Ann Powers reviews the latest album by The Verve.
The Verve
Forth
On Your Own/MRI/Red
3 stars (out of 5)
People take drugs for two reasons. They take them because they desire something utterly predictable; or just the opposite.
Bands like the Verve, a mainstay of England's psychedelically inclined 1990s rock scene, romanticised the first outcome in songs culled from free-form jam sessions and lyrics, by pretty preacher Richard Ashcroft, about shouting down inner demons in a struggle to perfect the soul.
But the Verve's most successful songs came closer to the second kind of chemical experience.
Expansive but solid at the core, the band's commercially-friendly rock produced the desired effect: Ashcroft's comforting platitudes reduced emotional inflammation, while Nick McCabe's forceful guitar effect (supported by a no-nonsense rhythm section) cleared the head like an antihistamine.
This comeback album (after eight years apart, the group reunited in 2007) is solid.
Balancing McCabe's love of athletic jamming with Ashcroft's bardic aspirations, Forth is centred on slowly building jams that pay off in transcendent choruses; a few shorter, more popwise songs, like the single Love Is Noise, follow the precedent of the band's one huge international hit, the sample-happy Bittersweet Symphony.

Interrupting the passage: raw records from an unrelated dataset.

1T-SnS2, two-dimensional (2D) nanosheet, layer count 2 / optB86b-vdW / valence band maximum below the vacuum level 6.85 eV [measured: SnS2 (P-3m1): ionisation energy = 6.44 eV (single crystal, 300 K, slight surface contamination, possible band bending, XPS)]
Al3 B1 P4 (Cm), (010)-oriented surface, 9.3 Å thick layer / PBE0@PBE / theoretical direct gap Eg,dir 2.982 eV
NiAl4 (I4/m), (110) surface, 17.3 Å film / DFT-PBEsol / electron work function 4.40 eV
Ag1 Al2 Ni1 (R-3m), (11-20)-oriented surface, 4.2 Å thick layer / DFT-PBEsol / theoretical Eg 0.00 eV
C1 Sn7 (P-43m) / PBE+D3(BJ) / average volume per atom 30.2 A^3/atom
Ga8 S1 Se7 (P1), V_Se⁰ defect (site 6 of 7), pure-element reservoirs, 32-atom supercell / PBE+D3(BJ) / E_f 2.85 eV
O2 Sn1 (P3_221), (0001)-oriented surface, 6.4 Å thick layer / optB88-vdW (remark: doubtful: this method may have relaxed the cell to another structure than the given one) / electron affinity χ 6.10 eV [measured: O2 Sn1 (P42/mnm): electron affinity = 4.5 eV]
Al2 Ga4 In1 N8 Sc1 (I-4m2) / DFT-PBE / theoretical density 5.094 g cm⁻³ / mean NN distance 1.961 Å / cell length a 6.548 Å / length of lattice vector c 9.195 Å / average distance from In to its 4 nearest neighbors 2.130 Å / average distance from Sc to its 4 nearest neighbors 2.079 Å
SnGeO4 (P21212), (010) surface, 10.2 Å film / DFT-PBE / electron affinity χ 6.11 eV
Bi2InGaO6 (R3) / SevenNet-0 (machine-learned potential) / heat of formation -1.40 eV per atom
Al1 B1 N2 (R3m), (11-20)-oriented surface, 8.5 Å thick layer / PBEsol+D3(BJ) / electron affinity χ 2.63 eV
Ca2WN2 (C2/m), (010) surface, 5.2 Å film / DFT-PBE / mean NN distance 2.113 Å / slab thickness between the outermost nuclei 2.651 Å / minimum nearest-neighbour distance 1.876 Å
As5 Ga2 In3 (Cm), (010)-oriented surface, 4.2 Å thick layer / DFT-PBE / theoretical direct gap Eg,dir 1.649 eV
La1 O3 Y1 (P3m1) / DFT (r2SCAN) / theoretical Eg 4.52 eV
Ge3 N8 Si3 (Pm), Al_Si defect (site 2 of 3), substituted fraction x = 1/6 / DFT-PBE / cell length a 7.913 Å / unit cell dimension b 3.028 Å / length of lattice vector c 7.975 Å / average distance from the dopant site to its 4 nearest neighbors 1.839 Å / change in cell volume per atom 1.792 %
Al1 V1 (P4/mmm), (110)-oriented surface, 3.8 Å thick layer / DFT-PBEsol / D(E) averaged from about 0.2 eV below to about 0.2 eV above EF 0.802 states/eV per atom
PdIn (Pm-3m), (110) surface, 9.2 Å film / DFT-PBEsol / electron work function 4.57 eV
C1 Si5 (C2/m), As_C defect, substituted fraction x = 1/6 / DFT-PBE / substitution energy E_sub -0.72 eV
Al2 As1 In1 Sb2 (Cm), (010)-oriented surface, 4.4 Å thick layer / DFT-PBE / valence band maximum below the vacuum level 5.13 eV
Ga1 Se1 (C2/m), two-dimensional (2D) nanosheet, 1-layer slab / HSE06@PBE / electron affinity χ 3.28 eV [measured: Ga1 Se1 (phase not stated): electron affinity = 3.35 eV]
S4 V1 W1 (P-6m2), v_S⁰ defect (next to 3 W), 24-atom simulation cell / DFT (LDA) / D(E) averaged from about 0.4 eV below to about 0.4 eV above EF 0.431 states/eV per atom / spin polarization near EF -7.02 % / total magnetic moment per cell 2.133 Bohr magnetons / max. atomic spin moment ms 0.535 Bohr magnetons
lautite (CuAsS) (Pnma) / rSCAN (remark: doubtful: it includes the strain energy of another functional's geometry) / heat of formation -0.25 eV per atom [measured: formation enthalpy = -64.3 kJ/mol, or -0.222 eV per atom (at 298 K, by electromotive force measurements)]
Co3NiSi2 (Pm) / DFT (r2SCAN) / average volume per atom 10.5 A^3/atom
Sn4SSe5Te2 (P3m1), Bi substituting for Te (site 1 of 2), 16.7% Bi / PBE+D3(BJ) / cell length a 3.859 Å / length of lattice vector c 24.84 Å / average distance from the dopant site to its 3 nearest neighbors 3.004 Å / change in cell volume per atom 1.440 %
Co3 Fe2 Ni3 (P4mm) / EAM (force field) / GH 60.45 GPa / Young's modulus (Voigt–Reuss–Hill average) 161.1 GPa / single-crystal elastic constant C11 193.9 GPa / single-crystal elastic constant C12 143.8 GPa / single-crystal elastic constant C13 143.6 GPa / single-crystal elastic constant C33 193.0 GPa
S1 Te2 Y2, S_Te⁰ defect in a sheet, 35-atom simulation cell / rSCAN / theoretical largest eigenvalue gap in the neighborhood of the Fermi level 1.099 eV / theoretical electronic gap between occupied and empty levels 1.099 eV
monoclinic CoGe (C2/m) / DFT (LDA) / D(E) averaged from about 0.2 eV below to about 0.2 eV above EF 0.558 states/eV per atom
sulvanite-type Cu3TaS4 (P-43m), As_S defect, 12.5% As-doped / DFT-PBEsol / theoretical largest eigenvalue gap in the neighborhood of the Fermi level 1.544 eV / theoretical electronic gap between occupied and empty levels 0.000 eV [measured: undoped Cu3TaS4 (P-43m): optical gap = 2.7 eV (at an unstated temperature, by optical absorption)]
C4 Ge1 Si3 Sn2 (P3m1), N_C defect (next to 3 Si and 1 Sn), substituted fraction x = 1/16 / MACE-MPA-0 (machine-learned potential) / substitution energy E_sub -0.43 eV
alpha-CdSO4 / r2SCAN+rVV10 / theoretical Eg 4.03 eV
ScCu3In2O6 (C2/m), (010) surface, 14.8 Å film / MACE-MPA-0 (machine-learned potential) / surface energy 0.86 J/m^2
Cl2 Co1 (I-42d), Bi_Co defect, substituted fraction x = 1/10 / revPBE / total magnetic moment per cell 2 Bohr magnetons / max. atomic spin moment ms 2.288 Bohr magnetons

Like many an English lad before him, Ashcroft puts the sneer into soul; his fine-sandpaper voice tempers the music's heavenward thrust.
It is satisfying, this blend of the angelic and the blokeish, but on Forth it never feels very urgent or original.
If an anthem deficiency is what ails you, this album is a perfectly useful over-the-counter treatment, just don't expect the trip to take you anywhere new.